Canada’s International Development Research Centre (IDRC) has played a leading role in forging this new discipline and raising awareness of it.
In issue 25 of Urban Agriculture Magazine – RUAF 10 years, IDRC program officer and urban agriculture (UA) specialist Luc Mougeot traces the achievements of this young field and the challenges its practitioners face.
Taking the lead
Before the 1990s, interest in unregulated ‘city farming’ had been largely confined to academic research, often conducted by individual scholars who approached UA primarily from the viewpoint of the informal economy.
The rising costs of energy and food, water shortages, and worries about food safety shifted the perspective on city farming toward concerns like food security, eco-development, and self-reliance. Later still, it moved toward urban environmental management and sustainability issues such as waste recycling.
In the early 1990s development assistance organisations began placing UA on their agendas. Mougeot traces this growing attention to the 1992 United Nations Conference on Environment and Development (UNCED) in Rio de Janeiro. UNCEDÕs Agenda 21 plan encouraged local governments to become involved in managing city environments.
In the same year the United Nations Development Programme, as Mougeot puts it, “invited IDRC to take the lead on UA.” IDRC’s efforts accelerated to become a full program of work, highlighted by two phases of its ambitious Cities Feeding People research initiative carried out from 1996 to 2005.
Also during that decade, local governments worldwide began paying attention to UA and raising the issue in international forums, particularly the United Nations.

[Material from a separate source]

DFT results

We ran transition-state theory on rev-vdW-DF2//r2SCAN+rVV10 on the reaction Ru(tmm)(CO)3 → Ru(tmm)(CO)2* + CO* (Ru(tmm)(CO)3 = tricarbonyl(trimethylenemethane)ruthenium) at a full inhibitor layer of trichloro(propyl)silane (bound by Si(nPr)Cl3 → SiC3H7Cl2* + Cl*; 1.7 per nm²), less one molecule per cell, on bare TiN(100) surface (supercell area 1.78 nm², p_gas = 10 Pa) (remark: not checked against measurements; from a constrained structure, not a true saddle; its electronic state is in doubt; with estimated vibrations) and found that its activation energy for reaction out of the adsorbed state from the Arrhenius equation at 250 °C is 0.98 eV, its log k (base 10, k in s⁻¹) for the surface reaction from the adsorbed state at 250 °C is 3.7, its log10 of the reverse rate constant in s⁻¹ at 250 °C is 5.6 and its log10 of forward reaction events per site per second at 250 °C, disregarding the reverse reaction is -1.8. We ran transition-state theory on HSE06-D3(BJ)//r2SCAN+rVV10 on the reaction O-H* + MoCl5 → O-MoCl4* + HCl at a full inhibitor layer of (tert-butyl)(dimethylamino)dimethylsilane (bound by SiMe2(tBu)(NMe2) + H* → SiC6H15* + C2H7N; 2.1 per nm²) on amorphous SiO2 surface bearing 4.1 OH groups per nm² (supercell area 1.45 nm², p_gas = 10 Pa) (remark: not checked against measurements; one patch of a glass that a learned potential made; the slab has a lower form; with estimated vibrations) and found that its activation energy for reaction out of the adsorbed state from the Arrhenius equation at 400 °C is 1.33 eV, its log k (base 10, k in s⁻¹) for the surface reaction from the adsorbed state at 400 °C is 1.4, its log10 of the reverse rate constant in s⁻¹ at 400 °C is 8.2 and its log10 of the reactive sticking probability at 400 °C is -9.8. We ran transition-state theory on rev-vdW-DF2//r2SCAN+rVV10 on the reaction N-H* + Ru(EtCp)(NC4H4) → N-Ru(EtCp)* + pyrrole (Ru(EtCp)(NC4H4) = (ethylcyclopentadienyl)(pyrrolyl)ruthenium) at a full inhibitor layer of acetic acid (bound by AcOH + NH2* → C2H3O2* + NH3; 4.3 per nm²), less one molecule per cell, on a-Si3N4 with 4.3 NH2/nm² and 4.3 NH/nm² (supercell area 1.16 nm², p_gas = 10 Pa) (remark: not checked against measurements; its edge-sharing tetrahedra may be unusually reactive; one patch of a glass that a learned potential made; the slab has a lower form; with estimated vibrations) and found that its activation energy for reaction out of the adsorbed state from the Arrhenius equation at 250 °C is 2.01 eV, its log k (base 10, k in s⁻¹) for the surface reaction from the adsorbed state at 250 °C is -7.2, its log10 of the reverse rate constant in s⁻¹ at 250 °C is 13.0, its Arrhenius activation energy for desorption of the gaseous product at 250 °C is 0.85 eV, its log10 k in s⁻¹ for the product desorption step at 250 °C is 10.5 and its log10 of the reactive sticking probability at 250 °C is -20.0. When the reaction [C2H3O2]* + HfCl4 → Cl* + [C2H3O2]HfCl3* at a full inhibitor layer of acetic acid (bound by AcOH + OH* → C2H3O2* + H2O; 6.7 per nm²), less one molecule per cell, on amorphous HfO2 surface bearing 6.7 OH groups per nm² (supercell area 1.19 nm², p_gas = 10 Pa) is calculated with transition-state theory on r2SCAN+rVV10 (remark: not checked against measurements; an unconfirmed saddle; one patch of a glass that a learned potential made; with estimated vibrations), the activation energy for reaction out of the adsorbed state from the Arrhenius equation at 250 °C is 1.44 eV, the log10 of the frequency factor for reaction of the adsorbed molecule in s⁻¹ at 250 °C is 13.1, the log k (base 10, k in s⁻¹) for the surface reaction from the adsorbed state at 250 °C is -0.8 and the log10 of forward reaction events per site per second at 250 °C, disregarding the reverse reaction is -0.8. When the reaction MoCl5 → MoCl4* + Cl* at a full inhibitor layer of (dimethylamino)trimethylsilane (bound by SiMe3(NMe2) → SiC5H14N* + ½ H2; 1.9 per nm²) on bare Ru(0001) (1.57 nm² cell, gas at 10 Pa) is calculated with transition-state theory on optB88-vdW//r2SCAN+rVV10 (remark: not checked against measurements; the inhibitors move aside, over an unknown barrier; with estimated vibrations), the activation energy for reaction out of the adsorbed state from the Arrhenius equation at 400 °C is 0.17 eV, the log k (base 10, k in s⁻¹) for the surface reaction from the adsorbed state at 400 °C is 12.0, the log10 of the reverse rate constant in s⁻¹ at 400 °C is 10.1 and the log10 of forward reaction events per site per second at 400 °C, disregarding the reverse reaction is 4.1. We ran transition-state theory on rev-vdW-DF2//r2SCAN+rVV10 on the reaction O-H* + Mo(NMe2)4 → O-Mo(NMe2)3* + HNMe2 (Mo(NMe2)4 = tetrakis(dimethylamido)molybdenum) on amorphous Al2O3 surface bearing 7.2 OH groups per nm² (supercell area 1.11 nm², p_gas = 10 Pa) (remark: this method missed its lab check on sticking probabilities; a lower path may exist; a lower, reacted state exists; a structure isn't fully relaxed; one patch of a glass that a learned potential made; the slab has a lower form) and found that its activation energy for reaction out of the adsorbed state from the Arrhenius equation at 250 °C is 0.08 eV, its log k (base 10, k in s⁻¹) for the surface reaction from the adsorbed state at 250 °C is 11.9, its log10 of the reverse rate constant in s⁻¹ at 250 °C is 12.5 and its log10 of the reactive sticking probability at 250 °C is -0.6. We ran transition-state theory on rev-vdW-DF2//r2SCAN+rVV10 on the reaction Mo(PhEt)2 → C16H19Mo* + H* (by C-H scission; Mo(PhEt)2 = bis(ethylbenzene)molybdenum) at a full inhibitor layer of acetylacetone (enol) (bound by Hacac → C5H7O2* + ½ H2; 2.7 per nm²) on W(110) (clean surface) (supercell area 1.48 nm², p_gas = 10 Pa) (remark: not checked against measurements; an unconfirmed saddle; with estimated vibrations) and found that its activation energy for reaction out of the adsorbed state from the Arrhenius equation at 250 °C is 1.50 eV, its log k (base 10, k in s⁻¹) for the surface reaction from the adsorbed state at 250 °C is -2.8, its log10 of the reverse rate constant in s⁻¹ at 250 °C is 10.0 and its log10 of the reactive sticking probability at 250 °C is -16.1. When the reaction O-H* + Ru(EtCp)2 → O-Ru(EtCp)* + EtCpH (Ru(EtCp)2 = bis(ethylcyclopentadienyl)ruthenium) on hydroxylated monoclinic ZrO2(-111), with 4.5 bridging OH per nm² (1.33 nm² cell, gas at 10 Pa) is calculated with transition-state theory on rev-vdW-DF2//r2SCAN+rVV10 (remark: this method missed its lab check on sticking probabilities), the activation energy for reaction out of the adsorbed state from the Arrhenius equation at 250 °C is 1.69 eV, the log k (base 10, k in s⁻¹) for the surface reaction from the adsorbed state at 250 °C is -4.3, the log10 of the reverse rate constant in s⁻¹ at 250 °C is 8.9 and the log10 of the reactive sticking probability at 250 °C is -14.8.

One important side-effect of this shift was that the UN system became more receptive to implementing its own initiatives through local authorities rather than only through national central governments.
The field developed rapidly following a 1996 planning meeting, held at IDRC head office, of the international Support Group on Urban Agriculture (SGUA).
Many initiatives to build recognition, outreach, and alliances were launched and they soon bore fruit.
IDRC and other partners supported the creation of a key global network, the Resource Centres on Urban Agriculture & Food Security (RUAF) Foundation.
RUAF fosters policy planning, farmer organization, and business development related to UA. It provides training, technical support, and policy advice to local and national governments, producer organisations, non-governmental organisations, and others.
Meanwhile, IDRC and other donor organisations funded graduate fieldwork, regional courses, and policy research. In addition, both the UN Food and Agriculture Organisation and UN Habitat clarified their policies on UA and stepped up their programming.
Those are just a few examples among many more projects and programs that could be cited. As Mougeot sums it up: “The last fifteen years have seen an unprecedented increase and convergence in competence and capacity building, networking and advocacy for regional and global research and policy initiatives.”
Mougeot collects all this activity under four broad achievements:
– growth in research capacity and leadership, including now seeing a broader range of disciplinary fields active in UA, such as urban planning, landscape architecture, and engineering;
– a number of marked shifts in the approach to doing policy research, for instance, from single city to multi-city projects;
– more research and policy aimed at solving specific problems rather than simply gathering information;
– a more inclusive strategy for achieving sustainability that goes beyond the earlier narrow focus on agriculture and poverty reduction.
Measuring true value
Though much has been realised – and in a remarkably short time – many policy and research questions remain.
How, for example, can local UA supply systems ever compete with large corporate multi-national retail food providers?
How can UA be contained in modern urban buildings? Can we design high-rise structures so they will accommodate livestock?
Most importantly, how can we credibly measure the true economic value of UA – in terms of jobs, income, cost avoidance, the productive use of people, land, and resources, – and communicate all these benefits to policymakers?